### Page extract
Home

Awesome

Summary

The Swedish-Talbanken treebank is based on Talbanken, a treebank developed at Lund University in the 1970s.

Introduction

The Swedish-Talbanken treebank is a conversion of the Prose section of Talbanken (Einarsson, 1976), originally annotated by a team led by Ulf Teleman at Lund University according to the MAMBA annotation scheme (Teleman, 1974). It consists of roughly 6,000 sentences and 95,000 tokens taken from a variety of informative text genres, including textbooks, information brochures, and newspaper articles. The syntactic annotation is converted directly from the original MAMBA annotation, while the morphological annotation is based on the reannotation performed when incorporating Talbanken into the Swedish Treebank (Nivre and Megyesi, 2007). Tokenization mostly follows the standard of the Stockholm-Umeå Corpus, Version 2.0 (2006), and lemmatization is based on Saldo (Borin et al., 2008).

Acknowledgments

The new conversion has been performed by Joakim Nivre and Aaron Smith at Uppsala University. We thank everyone who has been involved in previous conversion efforts at Växjö University and Uppsala University, including Bengt Dahlqvist, Sofia Gustafson-Capkova, Johan Hall, Anna Sågvall Hein, Beáta Megyesi, Jens Nilsson, and Filip Salomonsson. Special thanks also to Lars Borin and Markus Forsberg at Språkbanken for help with the lemmatization. Finally, we owe a huge debt to the team who produced the original treebank in the 1970s.

References

Data Splits

The test set (sv-ud-test.conllu) is the standard test set from the Swedish Treebank, which is a balanced sample of complete documents from different parts of the treebank.

The rest of the treebank has been split by taking the first 90% as the training set (sv-ud-train.conllu) and the last 10% as the development set (sv-ud-dev.conllu).

Document and paragraph boundaries are explicitly represented by comment lines (# newdoc id = DOC_ID, # newpar id = PAR_ID), but genre classification is not available for documents.

### Work required
Using the page on the Swedish-Talbanken treebank, answer these questions.
1. Roughly how many sentences and tokens does the treebank consist of?
2. Who performed the new conversion, and at which university?
3. What is the file name of the development set?

### Source material
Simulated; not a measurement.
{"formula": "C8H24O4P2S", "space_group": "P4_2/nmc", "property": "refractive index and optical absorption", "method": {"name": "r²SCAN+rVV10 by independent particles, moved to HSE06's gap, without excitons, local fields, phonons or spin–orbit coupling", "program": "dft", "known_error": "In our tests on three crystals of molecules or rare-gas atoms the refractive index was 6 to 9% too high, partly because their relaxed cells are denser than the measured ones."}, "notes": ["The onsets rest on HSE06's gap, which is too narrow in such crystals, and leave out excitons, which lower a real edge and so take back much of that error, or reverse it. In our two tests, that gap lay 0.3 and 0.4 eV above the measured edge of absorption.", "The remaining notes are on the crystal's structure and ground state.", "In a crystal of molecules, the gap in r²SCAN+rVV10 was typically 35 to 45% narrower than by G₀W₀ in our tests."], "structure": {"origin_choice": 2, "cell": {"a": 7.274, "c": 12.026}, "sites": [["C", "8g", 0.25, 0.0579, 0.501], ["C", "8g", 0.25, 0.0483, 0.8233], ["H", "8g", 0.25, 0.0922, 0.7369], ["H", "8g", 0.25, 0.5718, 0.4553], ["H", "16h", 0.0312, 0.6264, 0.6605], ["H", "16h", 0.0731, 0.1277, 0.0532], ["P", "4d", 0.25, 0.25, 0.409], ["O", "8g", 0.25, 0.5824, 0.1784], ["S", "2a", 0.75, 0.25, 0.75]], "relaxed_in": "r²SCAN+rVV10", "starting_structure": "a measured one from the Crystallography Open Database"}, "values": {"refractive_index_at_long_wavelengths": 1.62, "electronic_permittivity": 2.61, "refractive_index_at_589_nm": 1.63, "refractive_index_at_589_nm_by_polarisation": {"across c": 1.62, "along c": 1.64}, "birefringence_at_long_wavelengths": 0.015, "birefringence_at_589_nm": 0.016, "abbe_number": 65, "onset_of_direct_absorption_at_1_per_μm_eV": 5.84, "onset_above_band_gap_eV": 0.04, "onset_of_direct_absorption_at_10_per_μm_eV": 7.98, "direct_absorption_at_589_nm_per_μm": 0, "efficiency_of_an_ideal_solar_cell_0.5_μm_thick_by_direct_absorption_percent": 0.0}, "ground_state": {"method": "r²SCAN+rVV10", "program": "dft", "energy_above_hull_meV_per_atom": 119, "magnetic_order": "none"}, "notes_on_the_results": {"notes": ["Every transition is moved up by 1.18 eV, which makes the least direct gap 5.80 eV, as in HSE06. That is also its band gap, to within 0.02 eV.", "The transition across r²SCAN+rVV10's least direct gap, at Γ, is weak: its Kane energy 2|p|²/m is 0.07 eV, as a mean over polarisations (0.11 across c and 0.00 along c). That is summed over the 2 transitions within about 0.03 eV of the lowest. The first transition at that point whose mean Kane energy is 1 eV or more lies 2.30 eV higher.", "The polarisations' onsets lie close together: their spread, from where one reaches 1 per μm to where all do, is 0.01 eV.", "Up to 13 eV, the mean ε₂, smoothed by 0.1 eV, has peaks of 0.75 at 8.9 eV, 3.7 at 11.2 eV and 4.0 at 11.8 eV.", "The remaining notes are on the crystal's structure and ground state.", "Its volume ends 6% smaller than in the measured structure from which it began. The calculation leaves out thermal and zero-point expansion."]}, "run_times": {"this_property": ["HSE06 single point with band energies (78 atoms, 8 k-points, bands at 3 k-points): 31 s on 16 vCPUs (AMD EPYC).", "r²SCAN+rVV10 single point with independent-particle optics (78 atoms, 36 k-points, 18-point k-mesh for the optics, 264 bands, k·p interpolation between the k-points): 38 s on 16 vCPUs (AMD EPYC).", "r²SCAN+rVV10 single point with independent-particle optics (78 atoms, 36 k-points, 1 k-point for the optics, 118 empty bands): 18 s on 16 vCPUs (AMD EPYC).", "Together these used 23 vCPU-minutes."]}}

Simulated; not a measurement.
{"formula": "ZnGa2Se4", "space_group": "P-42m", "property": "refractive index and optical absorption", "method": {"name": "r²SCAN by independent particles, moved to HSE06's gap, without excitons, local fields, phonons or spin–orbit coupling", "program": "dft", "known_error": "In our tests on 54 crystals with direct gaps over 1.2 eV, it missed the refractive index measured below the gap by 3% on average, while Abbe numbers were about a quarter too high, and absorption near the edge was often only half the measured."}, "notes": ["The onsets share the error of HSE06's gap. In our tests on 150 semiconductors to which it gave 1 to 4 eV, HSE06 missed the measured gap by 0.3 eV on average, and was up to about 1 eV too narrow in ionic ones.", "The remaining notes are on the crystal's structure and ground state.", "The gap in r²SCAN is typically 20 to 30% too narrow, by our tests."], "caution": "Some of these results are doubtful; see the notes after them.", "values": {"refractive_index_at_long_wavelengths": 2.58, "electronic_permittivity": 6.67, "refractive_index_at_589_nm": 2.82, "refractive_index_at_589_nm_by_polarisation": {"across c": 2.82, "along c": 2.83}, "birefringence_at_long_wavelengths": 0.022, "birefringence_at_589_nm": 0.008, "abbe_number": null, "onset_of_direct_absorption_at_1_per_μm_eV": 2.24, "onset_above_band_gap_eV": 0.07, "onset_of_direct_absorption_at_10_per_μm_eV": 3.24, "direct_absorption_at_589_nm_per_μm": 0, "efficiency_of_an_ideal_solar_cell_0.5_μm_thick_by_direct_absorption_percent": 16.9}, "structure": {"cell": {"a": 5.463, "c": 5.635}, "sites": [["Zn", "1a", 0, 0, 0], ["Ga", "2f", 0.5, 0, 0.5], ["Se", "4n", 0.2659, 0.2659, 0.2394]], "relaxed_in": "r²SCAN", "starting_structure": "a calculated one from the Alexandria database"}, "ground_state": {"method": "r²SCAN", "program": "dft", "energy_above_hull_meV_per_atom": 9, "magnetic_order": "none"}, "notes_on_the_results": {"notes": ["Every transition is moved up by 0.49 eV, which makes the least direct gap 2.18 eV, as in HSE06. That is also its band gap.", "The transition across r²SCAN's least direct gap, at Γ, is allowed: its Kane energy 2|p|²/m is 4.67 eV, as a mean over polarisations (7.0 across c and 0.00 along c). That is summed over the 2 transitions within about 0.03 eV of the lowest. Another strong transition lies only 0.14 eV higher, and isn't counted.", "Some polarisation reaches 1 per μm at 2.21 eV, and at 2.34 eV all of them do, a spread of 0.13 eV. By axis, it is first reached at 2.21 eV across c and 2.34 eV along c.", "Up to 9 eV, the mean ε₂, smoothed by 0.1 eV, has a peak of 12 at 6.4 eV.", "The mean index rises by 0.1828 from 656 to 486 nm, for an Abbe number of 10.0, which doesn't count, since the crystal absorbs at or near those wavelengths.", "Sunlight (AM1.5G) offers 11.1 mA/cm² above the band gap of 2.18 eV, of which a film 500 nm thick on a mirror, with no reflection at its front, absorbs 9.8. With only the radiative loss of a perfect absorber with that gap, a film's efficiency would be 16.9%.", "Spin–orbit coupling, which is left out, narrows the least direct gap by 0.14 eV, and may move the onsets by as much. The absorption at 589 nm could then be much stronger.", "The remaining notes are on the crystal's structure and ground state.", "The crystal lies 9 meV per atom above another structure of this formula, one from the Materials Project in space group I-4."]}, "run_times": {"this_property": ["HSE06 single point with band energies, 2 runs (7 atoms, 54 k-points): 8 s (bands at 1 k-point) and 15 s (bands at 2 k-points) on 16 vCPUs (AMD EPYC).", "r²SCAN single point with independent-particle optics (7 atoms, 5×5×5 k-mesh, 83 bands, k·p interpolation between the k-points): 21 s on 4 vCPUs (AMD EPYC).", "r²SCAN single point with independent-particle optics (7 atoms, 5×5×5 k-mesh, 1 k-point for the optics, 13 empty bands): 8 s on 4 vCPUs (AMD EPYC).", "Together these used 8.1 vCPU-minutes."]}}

### Answer for the task
1. It consists of roughly 6,000 sentences and 95,000 tokens.
2. Joakim Nivre and Aaron Smith performed it at Uppsala University.
3. The development set is named sv-ud-dev.conllu.